Trieste is technically Italian, has been since 1954, but the city resists that classification the moment you walk the waterfront. The architecture along the Riva is Central European — wide, heavy, built for an empire. The coffee culture here is also its own thing: locals order a nero where the rest of Italy would say espresso, and the terminology shifts again depending on how much milk you want. Visiting from Venice or Ljubljana and expecting a typical Italian city is a setup for confusion.

For roughly 300 years, Trieste was the main seaport of the Habsburg Empire. That history left a physical imprint that never quite washed off. The Piazza Unità d’Italia, which faces the sea, was designed to project imperial power rather than Mediterranean warmth — it’s one of the largest sea-facing squares in Europe. The city’s Neoclassical and Baroque buildings were funded by Austrian trade money, and the result is a streetscape that looks more like Vienna’s outer districts than anywhere in Veneto.

The Carso plateau, the limestone tableland that sits directly above the city, is worth the 20-minute bus ride up.
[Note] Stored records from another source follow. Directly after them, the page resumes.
DFT (PBE) predicts that a Ba dopant on a Rb site (Ba_Rb) in RbCl in R3̄m, No. 166 (12.5% Ba doping, +1% biaxial strain in the (111) plane) (remark: doubtful: the moment doesn't fit the electron count, so bands are partly filled on this k-mesh) has a net spin moment of the cell of 0.678 μB and a largest spin moment on one atom of 0.071 μB.

PBE+D3(BJ) gives a Te dopant on an I site (Te_I) (4-fold site) in CsI₃ in Pnma, No. 62 (x_Te = 8.33%) a net spin moment of the cell of 1 μB and a largest spin moment on one atom of 0.341 μB.

DFT (PBE) gives neutral antisite As on the Ga sublattice (As_Ga) (site 1 of 5) in Ga₅AlP₄As₂ in P3m1, No. 156 (supercell size: 36 atoms) (remark: doubtful) a net spin moment of the cell of 0.159 μB and a largest spin moment on one atom of 0.007 μB.

DFT (PBE) gives a neutral H vacancy (V_H) in LuSH in P4/nmm, No. 129 (supercell size: 24 atoms) (remark: doubtful: the moment doesn't fit the electron count, so bands are partly filled on this k-mesh) a net spin moment of the cell of 0.852 μB and a largest spin moment on one atom of 0.028 μB.

DFT (PBEsol) gives a P dopant on a C site (P_C) in zincblende SiC (x_P = 6.25%) (remark: doubtful) a net spin moment of the cell of 0.013 μB and a largest spin moment on one atom of 0.000 μB.

DFT (PBEsol) gives neutral antisite Mg on the vanadium sublattice (Mg_V) in MgV₂O₆ in C2/m, No. 12 (supercell size: 27 atoms) a net spin moment of the cell of 0.999 μB and a largest spin moment on one atom of 0.399 μB.

DFT (PBEsol) predicts that a neutral Zn vacancy (V_Zn) in ZnNi₃O₄ in R3̄m, No. 166 (supercell size: 32 atoms) (remark: doubtful: the moment doesn't fit the electron count, so bands are partly filled on this k-mesh) has a net spin moment of the cell of 1.453 μB and a largest spin moment on one atom of 1.316 μB.

DFT (PBE) gives an O dopant on a N site (O_N) (next to 2 B) in a sheet of AlBN₂ (sublattice concentration 1/16) (remark: doubtful) a net spin moment of the cell of 0.500 μB and a largest spin moment on one atom of 0.014 μB.

PBE+D3(BJ) gives a Cl dopant on a Se site (Cl_Se) in beta-GaSe in P6₃/mmc, No. 194 (+2.4% biaxial strain in the (0001) plane, 1/16 doping) (remark: doubtful: the moment doesn't fit the electron count, so bands are partly filled on this k-mesh) a net spin moment of the cell of 0.513 μB and a largest spin moment on one atom of 0.028 μB.

DFT (PBE) gives a neutral Cd vacancy (site 3 of 4) in Cd4SSe2Te in Pm (32-atom cell) (remark: doubtful: the moment doesn't fit the electron count, so bands are partly filled on this k-mesh) a net spin moment of the cell of 0.658 μB and a largest spin moment on one atom of 0.065 μB.

hybrid DFT (HSE06) predicts that a substitutional F dopant (F_C) in a sheet of C (sublattice concentration 1/32) (remark: doubtful) has a net spin moment of the cell of 0.000 μB and a largest spin moment on one atom of 0.000 μB.

DFT (r2SCAN) predicts that a neutral H interstitial in Pt3ZnO6 in Cmmm (30-atom cell) has a net spin moment of the cell of 1 μB and a largest spin moment on one atom of 0.113 μB.

HSEsol predicts that a neutral Si vacancy (V_Si) (site 3 of 4) in GeSi₂ in C2/m, No. 12 (supercell size: 72 atoms) (remark: doubtful) has a net spin moment of the cell of 0.000 μB.

DFT (PBE) predicts that a Si dopant on a Sb site (Si_Sb) (site 1 of 4) in Al₃AsSb₂ in P3m1, No. 156 (sublattice concentration 1/12) (remark: doubtful) has a net spin moment of the cell of 0.106 μB and a largest spin moment on one atom of 0.014 μB.

DFT (PBEsol) predicts that neutral antisite Ga on the Sb sublattice (Ga_Sb) (site 2 of 2) in Ga₅P₂AsSb₂ in Cm, No. 8 (supercell size: 30 atoms) has a net spin moment of the cell of 0.030 μB and a largest spin moment on one atom of 0.003 μB.

DFT (PBEsol) gives an Ag dopant on a Hg site (Ag_Hg) (next to 3 Sb) in K₂Hg₂BiSb in P6̄m2, No. 187 (sublattice concentration 1/8) (remark: doubtful: the moment doesn't fit the electron count, so bands are partly filled on this k-mesh) a net spin moment of the cell of 0.508 μB and a largest spin moment on one atom of 0.040 μB.

DFT (r2SCAN) predicts that a neutral Y vacancy in Y3SiF5 in P-62m (27-atom cell) (remark: doubtful) has a net spin moment of the cell of 1 μB.

hybrid DFT (HSE06) gives a Sc dopant on a Zr site (Sc_Zr) in cubic CoZrF₆ (sublattice concentration 1/4) a net spin moment of the cell of 13 μB and a largest spin moment on one atom of 2.913 μB.

DFT (PBEsol) predicts that a C dopant on a N site (C_N) (site 5 of 6) in ScInN₂ in Pmm2, No. 25 (x_C = 8.33%) (remark: doubtful: the moment doesn't fit the electron count, so bands are partly filled on this k-mesh) has a net spin moment of the cell of 0.687 μB and a largest spin moment on one atom of 0.113 μB.

DFT (PBE) predicts that a neutral H interstitial in HfSiC2 in P63mc (under +0.8% of biaxial strain in the (0001) plane (on the ordered crystal's own axes), 32-atom cell) (remark: doubtful) has a net spin moment of the cell of 0.373 μB and a largest spin moment on one atom of 0.030 μB.

DFT-LDA gives an As dopant on an O site (As_O) in wurtzite ZnO (sublattice concentration 1/18) a net spin moment of the cell of 0.976 μB and a largest spin moment on one atom of 0.413 μB.

DFT (PBEsol) predicts that N substituting for O (site 1 of 2) in NaO in P31m (1 in 18) has a net spin moment of the cell of 1 μB and a largest spin moment on one atom of 0.328 μB.

DFT (PBEsol) gives Sn substituting for As in CaMg2As2 in P-3m1 (1 in 12) (remark: doubtful) a net spin moment of the cell of 0.153 μB and a largest spin moment on one atom of 0.028 μB.

DFT-LDA gives a neutral Mo vacancy in 2H-MoS2 in P63/mmc (24-atom cell) (remark: doubtful: the moment doesn't fit the electron count, so bands are partly filled on this k-mesh) a net spin moment of the cell of 1.548 μB and a largest spin moment on one atom of 0.204 μB.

The plateau is used for growing the grapes behind Terrano and Vitovska wines — indigenous varieties that appear on very few wine lists outside the region. A handful of osmize operate up there: informal farm-wine stops, traditionally signalled by a branch of ivy above the door, where you can drink local wine and eat cured meats in someone’s courtyard. The tradition dates to an 18th-century Habsburg decree allowing farmers to sell surplus wine directly. Most osmize operate on irregular schedules, and finding current listings in English requires some searching — but the tourist office in Trieste maintains a reasonably updated list.

The city also has a serious literary history. James Joyce lived here on and off for over a decade in the early 20th century, working on Dubliners and A Portrait of the Artist as a Young Man while teaching English. There’s a statue of him on Via Roma. Italo Svevo was born here. None of this is obscure trivia in Trieste — both are present in the city’s identity in ways that feel genuine rather than curated for tourism.

Trieste is easy to reach by train from Venice in about two hours. Most travellers pass through without stopping. That, as much as anything else about it, is the correct argument for going.